What syntax is [](char c)?

It is lambda syntax in C++11 and later.

In this case, it is used as a predicate which remove_if calls to decide which elements to remove.

Does remove_if() actually remove the element?

No, it just moves the "removed" elements to the end of the string, and then returns an iterator to the first "removed" element. The subsequent erase() actually removes the elements from the string. This is called the erase-remove idiom.

Remy Lebeau
  • 555,201
  • 31
  • 458
  • 770
Eljay
  • 4,648
  • 3
  • 16
  • 27
1

There are two versions of remove (without copy) algorithms. They are

template<class ForwardIterator, class T>
ForwardIterator remove(ForwardIterator first, ForwardIterator last,
const T& value);

and

template<class ForwardIterator, class Predicate>
ForwardIterator remove_if(ForwardIterator first, ForwardIterator last,
Predicate pred);

The first variant of the algorithm "removes" all elements in a container that satisfy the condition *i == value where i is an iterator in the range [first, last).
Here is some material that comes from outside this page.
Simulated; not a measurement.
{"formula": "Cs2Li2PaTe4", "space_group": "C2/m", "property": "altermagnetism and spin splitting", "method": {"name": "r²SCAN+rVV10", "program": "dft", "known_error": "Its classing of a given order agreed with a second analysis for all 137 antiferromagnets in our tests, so it is as sure as the calculated order and structure."}, "notes": ["The values leave out spin–orbit coupling.", "The remaining notes are on the crystal's structure and ground state.", "Few compounds of Pa have been made, so a missing competing phase is likelier than usual.", "A partly filled 5f shell has several states in r²SCAN, and a calculation can end in one that is up to 0.1 eV per atom above the lowest, with another gap and another ranking of the magnetic orders.", "The moments on protactinium are the spins alone, without the orbital moment, which opposes the spin and is usually as large or larger. The real moments on protactinium, and their order, may be quite different, or they may vanish.", "With moments on an open 5f shell, the gap in r²SCAN+rVV10 was typically one to two thirds of HSE06's in our tests, both without spin–orbit coupling, which may narrow them.", "With spin–orbit coupling a gap in r²SCAN+rVV10 is usually too narrow, so it needn't be nearer the real one than the gap without.", "r²SCAN+rVV10 can choose the wrong magnetic order, or give one to a crystal that really has none."], "structure": {"cell": {"a": 16.82, "b": 4.624, "c": 8.732, "beta": 108.94}, "sites": [["Cs", "4i", 0.138, 0, 0.5644], ["Li", "4i", 0.3194, 0, 0.0144], ["Pa", "2a", 0, 0, 0], ["Te", "4i", 0.1924, 0, 0.1636], ["Te", "4i", 0.4841, 0, 0.2296]], "relaxed_in": "r²SCAN+rVV10", "starting_structure": "a calculated one from the Alexandria database"}, "values": {"is_altermagnet": false, "largest_spin_moment_within_a_sphere_μB": 1.07}, "ground_state": {"method": "r²SCAN+rVV10", "program": "dft", "energy_above_hull_meV_per_atom": 0, "magnetic_order": "antiferromagnetic"}, "notes_on_the_results": {"notes": ["In the calculated order, spins are opposed in all of the Pa–Pa pairs at 4.62 Å. The real crystal's pattern can be another.", "It isn't an altermagnet, since a translation takes one spin's atoms to the other's, which makes the two spins' bands the same at every k-point. None of the orders that were searched is one."]}}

The second variant of the algorithm "removes" all elements in a container that satisfy the condition pred(*i) != false where i is an iterator in the range [first, last).

In fact the predicate is used in an if statement and its value contextually is converted to the type bool.

The algorithms do not actually remove elements. They move them to the end of the range and return the end of the resulting range that is of the range of actual elements after moving "removed" elements.

Calling the member function erase results in actual removing these elements.

Consider the following demonstrative program.

#include <iostream>
#include <vector>
#include <algorithm>

int main() 
{
    std::vector<int> v = { 0, 1, 2, 3, 4, 5, 6, 7, 8, 9 };

    auto last = std::remove_if( v.begin(), v.end(), []( int x ) { return x % 2; } );

    for ( int x : v ) std::cout << x << ' ';
    std::cout << std::endl;

    for ( auto first = v.begin(); first != last; ++first )
    {
        std::cout << *first << ' ';
    }

    std::cout << "||| ";

    for ( auto first = last; first != v.end(); ++first )
    {
        std::cout << *first << ' ';
    }

    std::cout << std::endl;

    v.erase( last, v.end() );

    for ( int x : v ) std::cout << x << ' ';
    std::cout << std::endl;

    return 0;
}

Its output is

0 2 4 6 8 5 6 7 8 9 
0 2 4 6 8 ||| 5 6 7 8 9 
0 2 4 6 8
Vlad from Moscow
  • 301,070
  • 26
  • 186
  • 335